SWITZERLAND - The regional government of the Swiss city of Basel has committed to plugging the hole in its pension scheme by the end of this year.
A number of recovery packages had been mooted for the CHF9bn (€6.75bn) public employees' fund, which, as at the end of 2009, had been 90.8% funded in the portfolio for civil servants and 92.2% funded in the portfolio of other partly public companies that joined the fund.
According to the recovery package agreed on by the regional government, the fund will receive a one-off payment on 31 December amounting to approximately CHF800m, the amount the civil servants portfolio was short at the end of September last year.
If the funding is greater than this sum at the end of December, the city will have to pay in more. But as the Pensionskasse returned 3.7% for the first 10 months of 2010, its funding situation should have improved slightly.
As at the end of October, the fund had around 34% in bonds and 30% in equities, another 18% in real estate, 1.2% in commodities and 7% in mortgages - the rest was cash.

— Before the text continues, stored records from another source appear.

Computed values

When Al₄P₃As(112̄0) (space group P3m1, no. 156) (3.9-Å-thick slab) is calculated with GGA-PBEsol, the valence band maximum below the vacuum level is 5.9 eV.
When a neutral Pd-site vacancy (V_Pd) (site 2 of 2) in palladium silver sulfide (Pd₃AgS₄) (space group P4₂/m, no. 84) (32-atom cell, chemical potentials of the pure elements) is calculated with r²SCAN+rVV10, the E_f is 2.4 eV.
When Sr2NiGe (space group R3m) is calculated with HSE03, the mean density of states in a window of roughly ±0.4 eV centred on E_F is 0.672 states/eV per atom.
When Ga₃PAsSb (space group Cmc2₁, no. 36) is calculated with r²SCAN, the average volume per atom is 24 Å³/atom.
We ran DFT-LDA on Te replacing Cl (Te_Cl) (site 1 of 2) in CaHCl₂ (space group P1̄, no. 2) (site fraction 1/20) and found that its cell spin magnetic moment is 1 Bohr magnetons and its maximum spin magnetic moment on a single atom is 0.836 Bohr magnetons.
When Cr replacing Sn (Cr_Sn) in chalcopyrite SnZnSb₂ (site fraction 1/8) is calculated with DFT-LDA (remark: doubtful: it includes the strain energy of another functional's geometry), the ΔE_sub is 3.2 eV.
We ran GGA-PBEsol on Mn replacing Fe (Mn_Fe) in barium ruthenium iron oxide (Ba₂RuFeO₆) (space group Fm3̄m, no. 225) (site fraction 1/4) (remark: not the ground state; doubtful) and found that its mean density of states in a window of roughly ±0.4 eV centred on E_F is 0.550 states/eV per atom, its spin polarisation near the Fermi level is 42.54 % and its cell spin magnetic moment is 24.28 Bohr magnetons.
We ran DFT-LDA on vacancy-ordered double perovskite HfCs₂Br₆(1 1 1) (space group Fm3̄m, no. 225) (12.4-Å-thick slab) (remark: doubtful: it includes the strain energy of another functional's geometry) and found that its surface energy γ is 0.1 J/m².
When the (1 0 0) surface of tin telluride (SnTe₅) (space group P2/m, no. 10) (5.5-Å-thick slab) is calculated with r²SCAN, the valence band maximum below the vacuum level is 5.7 eV.
We ran HSE on Pb substituting for In in Ba4ZnIn2 (space group I4/mmm) (1 in 8) and found that its ΔE_sub is -0.6 eV.
When Ta replacing Co (Ta_Co) in CsCl-type CoSi (site fraction 1/16) is calculated with HSE, the mean density of states in a window of roughly ±0.4 eV centred on E_F is 0.162 states/eV per atom, the spin polarisation near the Fermi level is 27.52 %, the cell spin magnetic moment is 12.6 Bohr magnetons and the maximum spin magnetic moment on a single atom is 1.126 Bohr magnetons.
When a neutral As vacancy in GaB2As2Sb (space group Cm) (30-atom cell) is calculated with r²SCAN, the maximum host-atom displacement is 2.579 Å.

Half of the sum will be paid by the city, while the other half has been pre-financed by the city on behalf of the employees.
From 2011, active members in the fund will see their Pensionskassen contributions increase by 1.6 percentage points to 10.1%, while the city's contribution will be cut by the same amount to 18.4%.
At the same time, indexation of pensions paid out over the coming years will be cut.
Both measures will be reversed once the fund reaches a 110% funding ratio or the active members have paid back their debt to the city, which is expected to take around 12 years.
Individual companies that have joined the fund have drawn up individual recovery packages.